→ Given passage:
[FRIAM] Getting Verbed...

Gillian Densmore gil.densmore at gmail.com
Mon Nov 7 16:47:03 EST 2022


You forgot getting Bushed twice.

On Mon, Nov 7, 2022 at 1:59 PM Steve Smith <sasmyth at swcp.com> wrote:

> We been Musked, we been Trumped, the Russians and Ukranians and much of
> Europe has been Putined and perhaps Balsinaro (and his followers have
> been sumarrily Lula'd)?  One of the more satisfying targets for my own
> doomscrolling is to find examples of Corporate Execs and Republican
> AHoles being KatiePortered.  SNL fans love watch loving people get
> McKinnoned.
>
> I'm probably just begging to get Ropella'd here...
>
> On 11/7/22 12:04 PM, glen wrote:
> > Musk *is* the joke. A joke of a person ... like we now use the verb
> Borked. "Musk" could be shorthand for Poe's Law, exquisitely explained in
> the recent Onion friend of the court filing.
> >
> > "You were totally Musked, man. It's not even bad faith. That guy
> couldn't joke his way out of a paper bag."
> >
> >
> > On November 7, 2022 10:33:38 AM EST, Marcus Daniels <
> marcus at snoutfarm.com> wrote:
> >> Where’s the sense of humor now?

→ Problems and tasks:
(1) List the names of the four people whose messages appear in the email thread about getting verbed, in the order the names come up.
(2) According to glen's message in the email thread about getting verbed, what could "Musk" be shorthand for?

→ Material provided:
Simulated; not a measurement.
{"formula": "Cr2AgAu9", "space_group": "P4/mmm", "property": "magnetocrystalline anisotropy and orbital moments", "method": {"name": "r²SCAN with spin–orbit coupling, by second variation with a local stand-in for r²SCAN's exchange–correlation kernel in the spins' response", "program": "dft", "known_error": "On 20 ferromagnetic metals in our tests, given their measured structures and orders, it had the measured easy direction for 15 and the anisotropy constant within a factor of two for 10, but another order can reverse its sign."}, "notes": ["Orbital moments are means over a site's atoms, within atomic spheres, in second variation, and positive where parallel to the atom's spin.", "The anisotropy field is 2K/M, the magnetic hardness is √(K/μ₀M²), and the bound on the energy product is for a coercivity as large as that field.", "With so heavy an element, second variation can be a third off a self-consistent result.", "The finest k-mesh has 6,561 points, with 119 empty bands and a smearing of 0.1 eV.", "The anisotropy is for 0 K, and includes the dipolar energy. We haven't tested the orbital moments against measurements.", "An element's sites are numbered as they come in the structure.", "The remaining notes are on the crystal's structure and ground state.", "r²SCAN puts the magnetic metals Cr, Fe and Co too low in energy beside many of their compounds, so one that has been made can seem unstable, most of all where that element is among its competing phases.", "r²SCAN can give a metal moments that are too large, or that the real one lacks, and can choose the wrong order."], "values": {"anisotropy_constant_MJ_per_m3": 0.19, "anisotropy_energy_meV_per_magnetic_atom": 0.12, "easy_axis": "c", "direction_is_clear_of_the_k_point_error": true, "anisotropy_field_T": 0.92, "magnetic_hardness_parameter": 0.94, "bound_on_the_energy_product_kJ_per_m3": 53, "spin_magnetisation_T": 0.52, "orbital_moments_μB": {"spins along c": {"Cr": -0.04, "Ag": 0.002, "Au1": 0.006, "Au2": 0.024, "Au3": 0.011, "Au4": 0.015}, "spins along a": {"Cr": -0.041, "Ag": 0.004, "Au1": 0.015, "Au2": 0.018, "Au3": 0.022, "Au4": 0.011}}}, "structure": {"cell": {"a": 4.1, "c": 12.266}, "sites": [["Cr", "2g", 0, 0, 0.3336], ["Ag", "1a", 0, 0, 0], ["Au", "1c", 0.5, 0.5, 0], ["Au", "2e", 0, 0.5, 0.5], ["Au", "2h", 0.5, 0.5, 0.3345], ["Au", "4i", 0, 0.5, 0.1699]], "relaxed_in": "r²SCAN", "starting_structure": "a calculated one from the Alexandria database"}, "ground_state": {"method": "r²SCAN", "program": "dft", "energy_above_hull_meV_per_atom": 18, "magnetic_order": "ferromagnetic"}, "notes_on_the_results": {"notes": ["Spin–orbit coupling is added to the collinear state by second variation. In r²SCAN the spin moments within atomic spheres are Cr 3.89, Au1 0.05, Au2 0.11, Au3 0.10, Au4 0.07 μB.", "The easy axis is c. Spins at right angles to it, along a, cost 0.121 meV per magnetic atom more, so K = 0.189 MJ/m³, to within about 0.039 from the k-points and their smearing.", "In meV per magnetic atom, the energy along a less that along c is made of +0.157 from spin–orbit coupling in second variation and −0.036 from the dipolar fields of every atom's moment (without a sample's shape). Half the change in each element's spin–orbit energy is Cr −0.038, Ag +0.031, Au +0.137. That splits what two elements cause together equally between them, and would add up to the first part if second order were exact."]}, "run_times": {"this_property": ["r²SCAN single point with force-theorem magnetic anisotropy, 3 runs (12 atoms, 243 k-points, spin-polarised): from 52 s to 6.0 min (6,561-point k-mesh for the non-self-consistent bands) on 16 vCPUs (AMD EPYC), summing to 9.0 min.", "pymatgen, Ewald sums of magnetic dipoles: 1 s on 4 vCPUs (AMD EPYC).", "Together these used 2.4 vCPU-hours."]}}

→ Solved tasks:
(1)
Gillian Densmore
Steve Smith
glen
Marcus Daniels

(2) Poe's Law